Is the name of the course where I’m getting instruction. Wasn’t too happy about my video. I look like a toad trying to swing a fire iron. And next time I guess I won’t chew gum and I should probably wear long golf pants. I forget golf is the King’s sport that teaches you high brow life things like self awareness and humility and determination and forgiveness and ego checking while also imparting the behaviors of gentleman life. Boy do I have a long way to go but where there’s a will there’s a way.
Shazzamo . Ill keep doing what I’m doing even in my middle-aged ness . This dog still has some learning left in him. (Pls excuse typos I’m on my cell)
My first day of golf instruction for 2015. It was all about balance and getting my right knee to behave on time and finishing and holding my pose facing the target. And I guess I’m really tense in my shoulders. I actually ended with a beauty for 110 yard with my nine iron after multiple humbling skulls. Cest la vie. I’m on my way. And I like this coach. Smart and funny guy. And he speaks to my thinking as well as the sport. I’m off to get some club head tape and another paper journal.
Addressing the ball. I wonder where there phrase came from.
Nick Faldo (according to one of the Golf Channel shows) says you should stand like you’re on the Balls of your feet. Almost as if you’re tipping over.

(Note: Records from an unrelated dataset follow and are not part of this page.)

Si 5.838 8.989 8.69
O 0.243 10.16 8.967
O 5.655 7.423 9.078
Si 0.196 8.565 9.338
Si 9.145 2.974 9.535
O 1.686 7.996 9.654
Si 4.165 2.229 9.955
Si 3.044 4.845 9.978
O 6.021 9.925 10.001
O 2.968 3.262 10.217
O 10.487 2.682 10.413
O 5.533 2.911 10.384
O 1.585 5.402 10.377
Si 5.081 6.958 10.57
O 8.029 3.236 10.686
O 4.323 5.533 10.691
O 9.958 8.48 10.774
O 3.82 0.953 10.901
O 3.94 8.054 10.945
Si 2.352 8.192 11.111
Si 6.693 2.759 11.456
Si 6.611 10.162 11.478
O 2.007 9.685 11.606
O 9.855 0.505 11.684
O 6.262 6.946 11.669
O 6.848 1.204 11.841
Si 0.08 1.928 11.858
Si 1.204 5.683 11.928
O 7.899 9.314 11.87
Si 2.756 0.529 12.038
Si 9.503 9.457 12.013
O 10.105 5.559 12.162
O 1.756 7.185 12.23
O 1.635 1.652 12.303
O 5.54 9.541 12.497
O 6.327 3.641 12.747
O 2.095 4.618 12.744
O 9.922 2.769 13.075
O 3.466 0.188 13.488
O 9.946 9.114 13.515
Sn 6.332 7.125 13.618
Po 9.201 4.617 13.72
Si 4.794 9.806 13.881
O 8.201 6.927 14.178
O 4.556 8.164 14.227
Si 5.656 3.921 14.254
O 5.487 5.537 14.327
O 4.17 3.296 14.556
Sn 2.183 4.276 14.646
O 0.208 4.925 14.905
O 5.684 10.442 14.981
O 1.702 8.701 15.147
O 6.885 3.349 15.153
Po 1.335 0.254 15.308
Hf 9.307 8.436 15.383
O 1.855 2.633 15.636
Sn 3.195 7.605 15.743
O 2.79 5.749 15.753
O 7.541 8.827 16.009
O 10.145 10.287 16.373
O 2.791 0.394 16.623
Hf 3.625 2.354 16.728
O 10.05 7.458 16.854
Sn 6.459 10.223 16.858
O 5.378 1.381 16.977
Sn 6.845 2.901 17.108
O 4.917 3.929 17.12
O 4.418 8.157 17.099
O 7.966 1.024 17.387
O 8.482 3.922 17.557
O 2.953 2.901 18.483
Hf 9.738 0.47 18.609
O 0.725 5.745 18.702
O 6.097 9.379 18.656
O 0.131 2.338 18.841
Hf 10.221 7.644 18.811
O 0.781 9.523 18.761
O 5.943 5.862 18.895
O 6.094 2.825 18.969
Hf 9.769 4.301 18.995
Hf 4.83 7.65 19.017
Hf 4.52 4.259 19.168
O 3.454 6.092 19.169
O 8.808 9.109 19.241
O 8.826 6.31 19.461
O 8.377 0.897 20.081
O 3.535 8.511 20.146
O 3.014 0.832 20.232
Hf 1.823 2.383 20.269
O 8.348 3.993 20.406
Sn 1.883 5.754 20.414
Hf 7.186 5.772 20.431
Hf 7.16 9.64 20.367
Hf 1.984 9.689 20.426
Hf 7.124 2.37 20.536
O 3.061 4.069 20.667
O 0.835 7.582 20.728
O 0.509 4.21 20.844
O 6.252 7.722 20.751
O 0.534 0.712 20.9
O 5.978 0.674 20.945
O 5.801 4.231 20.944
O 7.047 2.445 22.539
O 1.798 2.455 22.538
O 1.8 5.943 22.533
O 7.049 5.947 22.536
O 1.8 9.446 22.538
O 7.05 9.441 22.539
O 4.522 2.444 22.732
O 9.77 2.449 22.73
O 4.524 5.944 22.729
O 9.773 5.947 22.726
O 4.524 9.444 22.73
O 9.775 9.45 22.732
Hf 0.388 0.7 23.022
Hf 5.639 0.694 23.023
Hf 0.391 4.198 23.02
Hf 5.639 4.196 23.022
Hf 0.391 7.696 23.017
Hf 5.642 7.694 23.022
Hf 3.054 2.446 24.121
Hf 8.304 2.447 24.122
Hf 3.055 5.944 24.118
Hf 8.307 5.945 24.12
Hf 3.055 9.443 24.12
Hf 8.305 9.444 24.121
O 1.761 0.702 24.491
O 4.201 0.693 24.545
O 7.011 0.695 24.492
O 9.452 0.698 24.547
O 1.762 4.202 24.495
O 4.204 4.195 24.546
O 7.014 4.199 24.492
O 9.455 4.197 24.545
O 1.763 7.695 24.489
O 4.204 7.694 24.546
O 7.014 7.696 24.496
O 9.455 7.695 24.542

A slab (Hf24O112Po2Si24Sn6), relaxed in r2SCAN:
168
Lattice="10.5 0 0 0 10.5 0 0 0 29" pbc="T T F"
O 6.463 9.793 5.126
O 0.962 0.732 5.179
O 8.982 10.395 5.186
O 3.79 0.089 5.407
O 9.45 2.54 5.427
O 8.366 7.775 5.364
O 7.145 3.904 5.507
O 9.337 5.275 5.737
Si 7.912 9.303 5.705
Si 9.97 1.032 5.787
O 4.889 5.607 5.81
O 4.597 8.189 5.854
Si 2.286 0.317 6.043
O 4.737 3.018 6.05
Si 5.062 9.721 5.964
Si 8.681 3.822 6.074
Si 5.747 4.28 6.241
Si 9.066 6.73 6.418
Si 4.341 6.861 6.715
O 0.046 7.358 6.748
O 1.889 9.407 6.755
O 2.49 1.681 6.917
O 2.732 6.909 7.06
Si 3.699 2.698 7.239
Si 1.471 7.931 7.312
O 7.829 9.237 7.338
O 9.979 0.842 7.403
O 5.452 10.163 7.503
O 8.748 3.639 7.694
O 8.011 6.479 7.678
O 3.157 4.156 7.78
O 6.177 4.528 7.792
O 5.326 6.929 8.024
O 0.675 4.201 8.418
Si 6.609 5.971 8.399
Si 6.807 9.943 8.393
O 4.516 2.015 8.458
O 7.657 0.763 8.857
Si 9.307 0.76 8.872
Si 9.762 3.629 8.939
O 1.228 8.136 8.902
Si 2.134 4.189 9.082
O 9.758 2.146 9.602
O 9.813 9.906 9.561
O 6.493 9.045 9.687
O 2.445 2.784 9.828
O 7.139 5.967 9.929
Si 4.006 2.342 9.981
Si 0.163 8.598 10.036
O 9.319 4.646 10.1
O 9.588 7.345 10.178
O 2.11 5.329 10.252
O 4.879 3.594 10.525
Si 8.686 6.074 10.552
O 4.055 1.119 11.014
Si 6.298 8.719 11.261
O 5.484 7.335 11.398
O 0.964 8.981 11.37
Po 6.57 3.72 11.725
Si 2.087 5.355 11.891
O 7.749 8.574 11.97
O 5.559 9.889 12.035
O 8.449 5.812 12.12
Si 4.893 0.799 12.37
O 2.214 3.844 12.449
O 3.304 6.289 12.354
O 9.399 0.214 12.466
O 6.014 1.976 12.581
O 0.747 5.951 12.667
Si 4.876 6.514 12.651
O 1.638 1.336 12.848
O 5.536 5.019 12.884
Sn 0.806 10.085 13.033
O 8.293 3.115 13.084
Si 8.559 9.379 13.105
Si 1.611 2.785 13.528
Hf 9.397 4.848 13.577
O 9.823 8.444 13.601
O 4.096 0.691 13.745
O 5.094 7.441 13.944
O 0.106 3.201 13.977
O 2.088 8.849 14.015
Sn 8.756 1.438 14.175
O 7.671 10.201 14.18
Sn 0.929 7.276 14.339
O 7.816 5.217 14.74
O 2.622 2.908 14.833
O 10.325 0.327 14.912
O 2.593 6.268 15.143
O 10.302 5.85 15.178
Sn 4.009 7.663 15.543
Hf 3.698 1.053 15.628
O 7.917 2.173 15.832
O 4.641 9.546 16.008
Hf 3.302 4.425 16.104
Sn 7.698 4.047 16.224
O 4.657 2.738 16.298
O 4.811 5.881 16.329
O 0.671 8.068 16.295
O 1.987 0.553 16.353
Hf 0.363 10.075 16.733
O 1.586 4.605 17.143
Hf 10.414 6.298 17.217
O 9.101 4.62 17.561
O 6.44 4.248 17.736
O 8.974 7.504 17.671
O 3.763 7.804 17.721
O 9.535 0.53 17.781
O 4.013 0.789 17.849
Sn 5.129 9.534 18.012
O 3.886 4.24 18.199
O 6.488 0.477 18.307
Hf 5.324 2.408 18.341
Hf 5.229 6.078 18.371
O 6.269 7.954 18.38
O 1.224 6.617 18.776
O 1.558 9.64 18.814
O 1.575 2.338 18.964
Po 2.028 4.291 19.197
Hf 8.317 0.875 19.283
Hf 2.65 0.769 19.408
Hf 8.115 4.257 19.411
Hf 8.073 7.603 19.392
Hf 2.544 7.913 19.391
O 6.934 2.566 19.491
O 6.782 5.872 19.611
O 3.876 6.245 19.849
O 4.038 9.518 19.828
O 4.106 2.298 19.913
O 9.351 2.596 19.896
O 9.296 5.968 19.912
O 8.825 9.468 19.892
O 2.794 0.762 21.532
O 8.047 0.767 21.518
O 2.795 4.251 21.539
O 8.048 4.263 21.518
O 2.797 7.749 21.531
O 8.05 7.761 21.515
O 0.072 0.763 21.727
O 5.318 0.763 21.715
O 0.073 4.262 21.73
O 5.32 4.261 21.721
O 0.076 7.764 21.722
O 5.321 7.76 21.712
Hf 4.2 2.511 22.017
Hf 9.457 2.514 22.01
Hf 4.203 6.01 22.017
Hf 9.458 6.014 22.006
Hf 4.205 9.51 22.009
Hf 9.46 9.513 22.007
Hf 1.54 0.759 23.119
Hf 6.788 0.764 23.1
Hf 1.538 4.258 23.123
Hf 6.792 4.264 23.103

I remember trying to do that – and I get the idea that you want all your joints – everything that is spherical I guess – to be aligned so I guess that makes for a much more fluid motion.
But I also read (later during the year) that you should plant yourself firmly and feel the heels of your feet solid on the ground. That was from the Hogan book on Five Fundamentals. So I don’t know about this.
Perhaps Tom Watsom says it best, and his suggestion works in both instances – that you should feel springy and ready for action like you could quickly pivot or jump in any direction. He likens the address position to something like guarding another basketball player while he’s dribbling or standing in the outfield getting in a ready-position to scramble for a hit that goes in either direction – left or right. It’s that ready-for-action-ness and ‘aliveness’ as Hogan refers to it, in the lower legs, that I think he’s going after.
I still need to figure this out and how best to get my hips aligned with my shoulders and balls-of-my feet.
Really. [note to self added Nov 30 – yeesh sometimes I start fussing and feuding about how complicated this sport is to learn – I guess this is one of those moemnts….yowzers!!]…… And this is a sport that would should be able to pick up after a few lessons? I don’t think so. All we’re talking about is addressing the ball and that’s like ½ or 1 percent of the things I need to be aware of – this is not a sport for the faint of heart!!!. And anyone who thinks this is a lazy sport doesn’t know what they’re talking about. I think this sport is harder than most to assimilate. And let’s not talk about the fact that it is rarely played on the same surface with identical weather or identical layouts (as in tennis courts, basketball courts, even football field – although they play in all kinds of weather as well) as in other sports. Maybe I’m a little sore – but it tweaks me a bit when I say I play golf and people look at me like it’s not even a sport. Bah and Humbug to them!